## EXERCISE PASSAGE
════════════════════
Anyway, so the paint doesn’t come. It’s 13:45, 1 hour and 45 minutes into the time the smart meter guy is supposed to get here. I see the… Seimens… van pull into the car park. He sits in the van for about 15 minutes. Cool.
So after 1 hour of him being there, fiddling with things, electric box screeching twice driving me a little loopy, he comes through and tells me that the box that he’s been sent out with, that’s registered to my address, isn’t working and that I have to reschedule. He fit a new box in, so now I also have to phone to get a voucher for the money I lost with him reinstalling another box.

Okay.

So he’s still there, fitting this new box, I received an email from DHL.

“Your Wilko parcel has been delayed by 24hrs.”
What. The Fuck.

You bet your arse, I went immediately and made a case about being refunded the difference between a standard delivery charge and the price I paid to have it delivered SPECIFICALLY within those times on that day. I had waited the entire 4 hours between 8am and 12pm at the flat, because I know what it’s like. It says it’s not being delivered yet, but you cross the street to Greggs to get your fucking bacon and omelette roll and look at your phone, it’s already tried to be delivered and being sent back to the fucking depot.
I also needed to get scissors. I got really pissy I couldn’t go and buy scissors, because I was hyperfixating on painting something and I really needed scissors. That and I asked my BFF/co-worker (AH) if they required me to pick up her painkillers beforehand, expecting to at least have 30 min between delivery and smart meter. The amount of anticipation fuelled rage…

Smart meter guy is finished putting shit back, and there’s a knock on my door at 2pm.
IT’S THE FUCKING PAINT.
I’M SO FUCKING DONE.

Smart meter guy’s getting finished up and taking his stuff back to his van, I have my jacket on as I’m about to rush to boots to get the meds and here’s the delivery guy. WHEN I’M JUST ABOUT TO LEAVE. I ALMOST MISSED IT, FOR NO REASON. And, it would be my fault, wouldn’t it?


Later that day I’m with my BFF (AH), I have her painkillers, and we’ve had our walk and our complain while walking the dog. You know, usual friend stuff.
I’m doing my usual, seeing her in the door, and she asks me if I want chairs.

Yes? Chairs? What kind of chairs?
════════════════════
## WORK ORDER
List every clock time given in the account of the paint delivery and smart meter visit above, in order of appearance and in the form used there. Leave out lengths of time.
════════════════════
DFT results

amorphous InGaZnO$_{4}$ (quenching rate = 3 K/ps) with one O atom replaced by Cl, oxygen site, original nearest neighbors: Ga 1.84 Å, In 2.06 Å, In 2.12 Å by r2SCAN (remark: a learned potential made the glass; not checked against measurements; one site in one model) => incorporation energy of ½Cl$_{2}$ into the O vacancy (initial charge 0, final charge +1, Fermi energy at the CBM, negative if exothermic) -1.69 eV, incorporation energy of ½Cl$_{2}$ into the O vacancy (initial charge +2, final charge +1, Fermi energy at the CBM, negative if exothermic) -1.39 eV
the gas-phase reaction HfF4 → HfF3 + F by optB88-vdW//PBE0-D3(BJ) (remark: not checked against measurements) => enthalpy of reaction at 298 K 672.6 kJ mol⁻¹
H diffusion along the Σ3 (111)[1-10] symmetric tilt grain boundary in fcc Rh by PBEsol (remark: the same calculation in r2SCAN missed its lab check) => E$_{a}$ along [1$\bar{1}$0], with any defect formation energy included 0.46 eV, E$_{a}$ along [11$\bar{2}$], with any defect formation energy included 0.46 eV, activation energy difference relative to bulk diffusion, along the easiest direction -0.03 eV, ΔQ + E$_{seg}$ for the direction of lowest activation energy, with ΔQ = Q$_{gb}$ − Q$_{bulk}$ -0.01 eV
dissociative electron capture by gaseous CuI$_{2}$ to give CuI⁻ and atomic iodine by B2GP-PLYP-D3(BJ)//ωB97X-D3(BJ) (remark: not checked against measurements; the double hybrid and the other functionals disagree) => thermochemical threshold at 0 K -0.66 eV
Al$_{2}$Ca with an amorphous structure, formed by rapid cooling of the melt by r2SCAN on PBEsol geometries (remark: a learned potential made the glass) => density of states at the Fermi level 0.43 states/(eV atom), energy above the Fd-3m crystal 0.204 eV/atom
MoSi$_{2}$ (molybdenum disilicide) (space group I4/mmm, tetragonal), shear displacement of 1/2[1$\bar{1}$1] across the (110) slip plane, interplanar spacing at the slip plane 2.20 Å, 3% compressive strain normal to the slip plane, work against the constant normal stress included by LDA on r2SCAN geometries (remark: not checked against measurements) => γ$_{us}$ (normal and lateral relaxation) 2250 mJ/m²
bare NiAl(110), surface Ni atom (bonded to 6 Al and 4 Ni, and to Mo of the adsorbate; 0.2 Å below the adsorbate-free surface's top heavy atom) beside intact adsorbed MoOCl4, coverage 1.08 per nm² by r2SCAN ΔSCF on r2SCAN+rVV10 geometries (remark: its lab check passed, but had no case like this; may be in another magnetic state; at best metastable, as a reacted form is lower) => Ni 2p3/2 core-level binding energy relative to E$_{F}$ (calibrated against one experimental peak) 852.83 eV, binding energy offset of the nickel 2p3/2 photoemission peak from the substrate's own peak -0.04 eV, Ni 2p3/2 BE shift from the substrate line (initial-state part only) -0.02 eV, relaxation contribution to the Ni 2p3/2 chemical shift with respect to the substrate peak -0.02 eV
a-InGaZnO (In:Ga:Zn = 2:1:1), Zn atom (bonded to 4 O; 3.49 Å from the defect) at an O vacancy holding one H (charge +1; as H on metal; the missing O was bonded to 2 In and 2 Zn; nearest metals Zn at 1.8 Å, Zn at 2.0 Å, In at 2.3 Å, In at 2.6 Å and Ga at 3.4 Å) by HSE06 on r2SCAN geometries (remark: such values missed their lab check; a learned potential made the glass) => C_Q (e²qQ/h) of ⁶⁷Zn 12.6 MHz
NbAl$_{3}$ (niobium trialuminide) (space group I4/mmm, tetragonal), interstitial F, HF and H$_{2}$ partial pressures of 1 bar each, compound formation neglected by r2SCAN (remark: not checked against measurements) => log₁₀ solubility of F (F/host atomic ratio) at 100 °C -32.4, log₁₀ solubility of F (F/host atomic ratio) at 400 °C -19.9, log₁₀ solubility of F (F/host atomic ratio) at 800 °C -14.0
Ru(0001) (clean surface), reaction Ru(C6H6)(chd) → C12H13Ru* + H* (by C-H scission; Ru(C6H6)(chd) = (benzene)(1,3-cyclohexadiene)ruthenium) at a full inhibitor layer of acetic acid (bound by AcOH → C2H3O2* + ½ H2; 7.6 per nm²), less one molecule per cell,, 1.57 nm² surface unit cell, gas-phase pressure of 10 Pa by transition-state theory on optB88-vdW//r2SCAN+rVV10 (remark: not checked against measurements; with estimated vibrations) => activation energy for reaction out of the adsorbed state from the Arrhenius equation at 250 °C 2.37 eV, log10(k/s⁻¹) from the adsorbed state at 250 °C -10.0, lg(k$_{rev}$/s⁻¹), T = 250 °C 8.9, log10 of the reactive uptake coefficient at 250 °C -22.6
amorphous gallium-zinc oxide (1:2 Ga:Zn), Zn atom (with a share of the trapped electrons; neighbours O at 1.94, 2.03 and 2.07 Å; nearest metal Zn at 2.59 Å; 4.35 Å from the defect) at interstitial H (charge -1; as a hydroxyl; nearest metals Zn at 2.3 Å, Zn at 2.4 Å, Ga at 2.6 Å, Ga at 2.6 Å and Ga at 2.9 Å) by HSE06 ΔSCF on r2SCAN geometries (remark: not checked against measurements; a learned potential made the glass; metals trap two of the electrons, and in HSE06 such forms are almost never as stable as charge +1; without the cell's charged background, about 0.2 eV higher per unit of positive charge) => Zn 2p core-level shift (CLS) from the mean Zn binding energy in the pristine film -0.07 eV
amorphous indium-gallium oxide (1:1 In:Ga), O atom (bonded to 1 In and 2 Ga; 3.34 Å from the defect) at an O vacancy holding two H (charge +2; as one H on metal and a hydroxyl; the missing O was bonded to 2 In and 1 Ga; nearest metals Ga at 1.9 Å, In at 2.3 Å, In at 2.3 Å, Ga at 3.6 Å and In at 3.7 Å) by HSE06 on r2SCAN geometries (remark: such values missed their lab check; a learned potential made the glass) => C_Q (e²qQ/h) of ¹⁷O 5.52 MHz
the aqueous equilibrium [Zn(CH2N5)(H2O)5]⁺ ⇌ [Zn(CH2N5)(OH)(H2O)2] + 2 H2O + H⁺, ligand, in any protonation state: 5-aminotetrazolate by ωB97M-V/C-PCM//B3LYP-D4 with no outer waters and a literature proton hydration energy (remark: the same calculation in ωB97M-V/SMD missed its lab check) => acidity constant pK_a at 25 °C 7.3
step MoBr$_{2}$* + H* → MoBr* + HBr* on Mo$_{3}$Si(110) with Si termination by optB88-vdW//rev-vdW-DF2 (remark: the same calculation in rev-vdW-DF2 missed its lab check; the top lies below the separated reactants or products) => energy barrier measured from the isolated adsorbed reactants 1.22 eV
cubic yttrium oxide (space group Ia$\bar{3}$, cubic), substitutional Ta on the Y site, 24d Wyckoff site with 6 oxygen neighbors, average site–O distance 2.28 Å by G0W0 from r2SCAN + r2SCAN relaxation energies (remark: spin-orbit coupling matters here, and is left out; less sure for a partly filled d or f shell; the carriers may be the host's own; a charge may not be stable; the host's gap may be too narrow; not converged with the cell's size; not checked against measurements) => E(0/-) - E$_{VBM}$ 5.56 eV
otherwise H-covered Ge(110), reaction GeH2(g) → GeH2* (addition to dangling bonds; the Ge atom bridges the two sites) at two bonded surface atoms (bare Ge and bare Ge), 1.36 nm² cell by r2SCAN+rVV10 (remark: not checked against measurements) => reaction energy with the separated reactants as the zero of energy, to the product -2.28 eV
α-cristobalite SiO2(101) with 4.9 single silanols per nm², N atom (in C6H17HfN2; bonded to 2 C and Hf; one of 2 alike) of the adsorbed product of the step O-Hf(NEtMe)3* + H2 → O-HfH(NEtMe)2* + HNEtMe (earlier: Hf(NEtMe)4 binds at O-H and loses NEtMe as HNEtMe), coverage 0.61 per nm² by PBEsol ΔSCF on r2SCAN+rVV10 geometries (remark: its lab check passed, but had no case like this; the product may have lower forms) => E$_{B}$(N 1s) (adsorbate-free surface E$_{vac}$ = 0, calibrated to one experimental line) 403.01 eV
gas-phase dissociative ionization e⁻ + Hdmpd → CH3C(CH)CH3 + CH3CCH2⁺ + 2 e⁻, parent molecule: 2,4-dimethyl-1,3-pentadiene by r2SCAN-D4//ωB97X-D3(BJ) => thermochemical threshold at 0 K 11.88 eV
the gas-phase reaction BH2(SMe) → BH + MeSH by CCSD(T)//PBE0-D3(BJ) (remark: not checked against measurements; the saddle lies below the separated products) => ΔH‡_298K for a single step 410.7 kJ mol⁻¹
MoCl$_{5}$–graphene adsorption complex (freestanding sheet), undissociated, 0.77 molecules/nm² by rev-vdW-DF2//r2SCAN+rVV10 (remark: not checked against measurements) => ΔE$_{ads}$ (negative means binding) -0.65 eV
a-In-Ga-Zn-O (In:Ga:Zn = 1:1:4) containing an O_i defect by DD-PBE0 (remark: a learned potential made the glass; not checked against measurements, and a related check on crystals missed) => SD of the (0/-2) CTL over sites 0.27 eV, RMS deviation of E(0/-2) − E$_{V}$ from its site average 0.26 eV
amorphous indium-zinc oxide (1:3 In:Zn), Zn atom (bonded to 4 O; to 5 O without the defect; 3.43 Å from the defect) at interstitial H (charge -1; as H on metal; nearest metals In at 2.0 Å, In at 2.1 Å, Zn at 2.4 Å, Zn at 2.6 Å and Zn at 2.7 Å) by r2SCAN (remark: such values missed their lab check; a learned potential made the glass; usually not the lowest form at this charge) => C_Q (e²qQ/h) of ⁶⁷Zn -11.1 MHz, electric field gradient asymmetry parameter 0.35
polar orthorhombic (Pca21) Hf0.5Zr0.5O2 with Ga on 6.25% of the cation sites and F on 3.12% of the anion sites, stress-free, one quasi-random Hf15Zr15Ga2O62F2 cell, uniform polarization reversal with the polar and spacer layers swapping roles by LDA (remark: not checked against measurements) => energy offset of the reversed-polarization state from the starting state, without dopant migration 36.3 meV per formula unit, spontaneous polarization P$_{s}$ (half the switched charge along c) 50.5 μC/cm2
diamond cubic silicon (space group Fd$\bar{3}$m, cubic), Fe at a substitutional site, defect charge -1, spin moment 1 μ$_{B}$, 1×10²⁰ defects per cm³, phonon-electron scattering not included by HSE06 (partly with r2SCAN force constants) + T-matrix and Boltzmann transport (remark: the same calculation in r2SCAN missed its lab check on dopants that give free carriers; leaves out scattering by the defect's spin or reorientation; rough, as its electronic state depends on the k-points) => κ$_{lat}$ at 300 K with boundary scattering (L = 20 nm) 12.3 W/m·K, κ$_{lat}$ at 300 K with boundary scattering (L = 100 nm) 21.7 W/m·K, κ$_{lat}$ at 300 K with boundary scattering (L = 1000 nm) 29.0 W/m·K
════════════════════
## TASK OUTPUT
13:45, 8am, 12pm, 2pm